The senate met to debate this question many times within the space of a few days, but came to no definite conclusion. The plebeians therefore banded together on a sudden, and after mutual exhortations forsook the city, and taking possession of what is now called the Sacred Mount, established themselves beside the river Anio.1
They committed no acts of violence or sedition, but only cried aloud that they had for a long time been banished from the city by the rich,
and that Italy would everywhere afford them air, water, and a place of burial, which was all they had if they dwelt in Rome, except for the privilege of wounds and death in campaigns for the defence of the rich.
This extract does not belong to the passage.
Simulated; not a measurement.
{"formula": "AuSn", "space_group": "P6_3/mmc", "property": "dilute substitutional solute", "of": {"solute": "Fe"}, "method": {"name": "r²SCAN supercell, relaxed in a fixed cell and corrected for its strain", "program": "dft", "known_error": "In pure non-magnetic metals, plain r²SCAN missed 22 measured heats of solution by 0.13 eV on average and up to 0.5, 32 changes of volume by 0.6 Å³ and up to 3.8, with transition metals' the worst, and 18 bindings with a vacancy by 0.07 eV and up to 0.2, and all three heats at saturation were 0.3 to 0.7 eV too high; no compound was checked."}, "notes": ["One atom of Fe took the place of one of Au or Sn in a supercell of 48 atoms that repeats every 10.4 Å, and the atoms were relaxed in the fixed cell. Each of two unlike sites was calculated.", "No site between the atoms was calculated. Each relaxation kept its starting symmetry, so a lower form with less would have been missed. Zero-point motion and the entropy of vibrations are left out.", "The values leave out spin–orbit coupling."], "structure": {"cell": {"a": 4.355, "c": 5.602}, "sites": [["Au", "2a", 0, 0, 0], ["Sn", "2c", "1/3", "2/3", 0.25]], "relaxed_in": "r²SCAN", "starting_structure": "a measured one from the Crystallography Open Database"}, "values": {"replaces": "Au", "heat_of_solution_from_its_element_eV": 0.57, "chemical_potential_of_the_replaced_atom_for_that_heat_from_its_element_eV": -0.21, "heat_of_solution_at_saturation_eV": 0.57, "change_of_volume_Å3_per_solute_atom": -9.3, "solute_moment_μB": 2.8}, "ground_state": {"method": "r²SCAN", "program": "dft", "energy_above_hull_meV_per_atom": 0, "magnetic_order": "none"}, "notes_on_the_results": {"notes": ["Its heat of solution on Au is 0.57 eV, counted from ferromagnetic bcc Fe (space group Im-3m). That is for the growth of the host that favours the solute most, with a chemical potential, counted from the element at 0 K, of −0.21 eV for Au, in equilibrium with solid Au₂Sn₃ from our own calculations. It would be 1.04 eV on Sn, in the growth that favours each. None of the compounds of Fe that were calculated would form first in that growth, so the heat at saturation is the same. The higher that is, the less dissolves. r²SCAN puts the magnetic metal Fe too low in energy beside many of its compounds, so a heat that is counted from it may be some tenths of an eV too high, above all where the solute loses its moment.", "Relaxing moves the nearest atoms: 2 Au by 0.12 Å inwards on average; 6 Sn by 0.10 Å inwards on average. By the cell's stress and the host's bulk modulus, each atom of Fe would shrink the crystal by 9.3 Å³, or 40% of a mean atom's volume. For the fixed cell's strain, 0.01 eV has been taken off its energy there. The Fe has a moment of 2.81 μB. A real solute's may fluctuate or be screened, which this calculation can't show, and its size and heat depend on it."]}, "run_times": {"this_property": ["Choice of a supercell: 3 s on 16 vCPUs (Intel Xeon).", "r²SCAN single point, 3 runs (4 atoms, 1,536 k-points): 12 to 15 s each on 4 vCPUs (AMD EPYC), summing to 41 s.", "r²SCAN single point, 4 runs (48 atoms, spin-polarised): from 47 s (3×3×3 k-mesh) to 3.4 min (128 k-points) on 16 vCPUs (AMD EPYC), summing to 7.6 min.", "r²SCAN relaxation in a fixed cell, 6 runs (48 atoms, 3×3×3 k-mesh): from 28 s (4 steps) to 2.2 min (spin-polarised, 4 steps) on 16 vCPUs (AMD EPYC), summing to 6.8 min.", "Together these used 3.9 vCPU-hours.", "Its runs, timed or not, include those on the perfect crystal, but not any shared ones behind its elements' energies and its competing phases."]}}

These proceedings alarmed the senate, and it sent out those of its older members who were most reasonably disposed towards the people to treat with them. The chief spokesman was Menenius Agrippa, and after much entreaty of the people and much plain speaking in behalf of the senate, he concluded his discourse with a celebrated fable.
He said, namely, that all the other members of man's body once revolted against the belly, and accused it of being the only member to sit idly down in its place and make no contribution to the common welfare, while the rest underwent great hardships and performed great public services only to minister to its appetites; but that the belly laughed at their simplicity in not knowing that it received into itself all the body's nourishment only to send it back again and duly distribute it among the other members.
‘Such, then,’ said Agrippa,
‘is the relation of the senate, my fellow-citizens, to you; the matters for deliberation which there receive the necessary attention and disposition bring to you all and severally what is useful and helpful.’